Following four weeks in the classroom, trainees spend 12 weeks working at Dignitá before graduating from the program and seeking full-time employment. The position is paid and provides relevant, real-world experience for women who may have never held a steady job.

“Some of those basic skills of professionalism and decorum are things that they don’t have any experience in,” Parodi said. “So when we take girls into Dignitá as part of a training program, it really is an extension of the four-week job-readiness program and training that they’ve already had.”

Darian Eastman, Reinvent’s Youth Employment Specialist, connects program graduates with potential employers in the Bay Area. The program says it’s had a 70 percent success rate in placing graduates in companies like meal-delivery startup The Town Kitchen, handcrafted cardmaker Good Paper, coffee stand Chai Cart and nursery SF Foliage.

“There’s many barriers that they go through. The first barrier would be charges on their record, or not having any work experience at all, really not knowing what it is or what it takes to be an employee,” Eastman said. “And so we’ve got to kind of start from the ground up with things like that.”

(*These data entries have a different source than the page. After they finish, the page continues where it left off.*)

Relaxed structures from a DFT study of the Σ5 (001) twist grain boundary in CsCl-type RhAl

They can include metastable forms and reference structures, such as a clean host or a free molecule. Learned potentials proposed many of the starting structures, and made any amorphous part.

One form of the boundary (108 Al and 108 Rh atoms), relaxed in r2SCAN:
216
Lattice="9.419 0 0.0078 0 9.419 0.0048 -0.9784 4.7038 32.8912" pbc="T T T"
Rh 0.47 1.412 0
Rh 7.064 2.354 0.005
Al 8.005 0.471 1.497
Al 5.18 1.414 1.49
Al 2.352 2.356 1.493
Al 8.951 3.296 1.49
Al 6.121 4.236 1.494
Al 3.296 5.181 1.49
Al 0.472 6.124 1.493
Al 7.062 7.066 1.49
Al 4.241 8.006 1.493
Al 1.413 8.946 1.489
Rh 3.296 0.472 2.971
Rh 0.469 1.409 2.982
Rh 7.067 2.354 2.982
Rh 4.235 3.297 2.967
Rh 1.413 4.242 2.968
Rh 8.005 5.181 2.971
Rh 5.179 6.119 2.966
Rh 2.358 7.065 2.966
Rh 8.945 8.008 2.982
Rh 6.124 8.952 2.983
Al 5.165 1.414 4.467
Al 2.342 2.329 4.496
Al 8.949 3.311 4.467
Al 6.147 4.227 4.496
Al 3.295 5.181 4.504
Al 0.444 6.134 4.495
Al 7.062 7.05 4.467
Al 4.25 8.034 4.496
Al 1.428 8.948 4.467
Al 8.005 9.89 4.526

Venus Rodriguez, the director of Reinvent, emphasized the importance of “re-education” for these women about themselves. “But it’s really about empowerment; letting them know that they’re just as capable as anyone else,” she said.

In the last half of 2014, there were 219 known and 72 suspected survivors of human trafficking in San Francisco, 224 of whom were women, according to a report issued in August by the Mayor’s Task Force on Anti-Human Trafficking.

Sex trafficking is defined as commercial sex involving “force, fraud or coercion” when the victim is 18 or older. If the victim is under 18, any commercial sex act is considered sex trafficking.

Program administrators declined to make trainees available for comment saying many still feared for their safety.

Rodriguez said she works hard to address challenges that her trainees face head on. Sometimes trainees are less employable because they lack things most people take for granted, like professional clothing, transportation or a bank account.

“I have the bank come here and open bank accounts for them. There’s no, ‘Oh, I didn’t make it,’ or ‘I couldn’t go,’” Rodriguez said. “We’re going to do it right here, right now.”

Grant Rosen, a barista and trainer at Dignitá, has been working there since early 2015. Interacting with the trainees has helped him to see the world in a new light.

“It’s such a big issue that there needs to be somebody there to help along each step, and I think that’s a huge part of it,” Rosen said. “Dignitá plays a huge role in that one step … trying to get out of the life that they’ve been a part of.”

And when the Reinvent graduation ceremony takes place, Dignitá stays open so “people that would normally just wander in for a cup of coffee” have the chance to hear the incredible true stories of women in their community.

“It’s not really our goal to cause our customers to cry,” Parodi said. “But to see them moved, and compelled, and made aware in a real heartfelt kind of way, that’s really the purpose of our café more than anything.”